If the Fleet is North London's iconic lost river, then South London belongs to the Effra. It's got a brilliant name for a start. Nobody's 100% sure where the name came from - possibly from "efre" the Anglo-Saxon word for 'bank', or from "yfrid" which is the Celtic word for 'torrent'. I'm not entirely convinced by the latter, given that this six mile stream could never genuinely be described as torrential. There are a few semi-steep slopes at the Norwood end, but any lower the gradient's so shallow you'd never guess there was ever a river here.

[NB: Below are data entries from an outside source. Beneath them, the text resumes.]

Experimental results

As measured, KBr (Fm-3m) is found to have an electronic permittivity of 2.3.
Ar (Fm-3m) was studied experimentally, and its electronic permittivity equals 1.66.
As measured, CuI (F-43m, film, zincblende (gamma), 300 K) is found to have an electronic permittivity of 4.77.
MgSiP2 (I-42d, in the basal plane) was studied experimentally, and its electronic permittivity equals 7.423.
As measured, CdTe (F-43m) is found to have an electronic permittivity of 7.21.
As measured, NiO (Fm-3m) is found to have an electronic permittivity of 5.7.
As measured, Mn2Mo3O8 (P63mc, in the basal plane) is found to have an electronic permittivity of 6.1.
As measured, ZnCr2Se4 (Fd-3m, antiferromagnetic distorted spinel) is found to have an electronic permittivity of 7.8.
GeTe (R3m, film, rhombohedral) was studied experimentally, and its electronic permittivity equals 32.
As measured, InAs (F-43m, doped, zinc blende, 300 K) is found to have an electronic permittivity of 12.3.
As measured, Ga2O3 (C2/m, beta (monoclinic), along a) is found to have an electronic permittivity of 3.474.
Values from experiment

composition	band gap (experimental) [eV]
InP (rounded value)	1.4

Through Brixton down to Vauxhall, the Effra's long gone.
Two centuries ago, if you'd have been standing in the rural wilds of what is now the London borough of Lambeth, a small brook would have trickled by. It ran through fields and meadows and peaceful countryside - a landscape almost impossible to imagine today. Norwood really was a wood, Brixton was only a few scattered cottages, and Kennington was just a big common where convicted criminals got hung. The Effra widened as it flowed towards the Thames, eventually broad enough for a small boat, but for most of its length think 'paddling-depth stream' and you'll not go far wrong. Then came the railways, and the onslaught of suburbia, with housing easily built on the raised terraces above the floodplain. The Effra dwindled to an unwanted sewer, covered over around the same time as the Albert Embankment was built, with its waters culverted and buried.
The original Effra wasn't simply one river, it was a series of tiny tributaries covering a broad catchment area. Most of these ran down from a long ridge of high ground running roughly from Sydenham to Crystal Palace. One of these tributaries, for example, was known as the Ambrook. It kicked off in Sydenham Hill Woods (across the valley from the Horniman Museum), where there are still ponds and occasionally-damp channels to be found in the undergrowth. A poorly-used railway once ran thisway, along an artificially flat terrace leading to a bricked-up tunnel under Crescent Wood Road. The Ambrook, meanwhile, ran downhill across what is now Dulwich Golf Club, past Dulwich College towards the main Norwood trunk of the river.
I'll not be writing much about the Effra's many tributaries. It would take too long, and others have done the job too well anyway. Here for example is a fine page about the geology and geomorphology of the Effra basin, which contains far more proper detail than I'm going to write over the next few days. And here's Edith's blog, currently following the various Effratributaries and writing about what's there now and what was there then. The historical detail is fantastic, and again is far more useful than the skim-past I'm going to deliver here.
The Effra lives on as an urban legend, untraceable for most of its length by the uninitiated, apart from the odd major road in the Brixton area since named after it. There are occasional attempts to resurrect its memory, most notably in 1992 when a local arts group opened up an office under the banner of the "Effra Development Agency". Theirs was a tongue-in-cheek attempt to inspire a revival for the river valley, much as the unloved Docklands had recently been reborn. Posters and newspapers amplified the message, only for a short time, but long enough to lodge the river firmly back in south London consciousness.
As for raising the river back above ground, I really wouldn't recommend it. An awful lot of Victorian terraces would become uninhabitable, the centre of Brixton would switch from market to watergarden, and there's even a major cricket ground where the boundary might become a water hazard. Better that we remember where the Effra used to run, and recognise the enormous influence it's had on settlement and communications. Starting tomorrow, up Crystal Palace way.
If you're especially interested (and south Londoners tend to be rightly passionate about their own patch), the Brixton Society published a 28 page booklet about The River Effra back in 1993. It has a full history from source to mouth, plus a proper map without which I'd have got proper stuck while producing what follows. The Society's website alleges that it's available for £1.50, if indeed it's still in print, although I found a copy lurking upstairs in the Local Studies section of Brixton Library.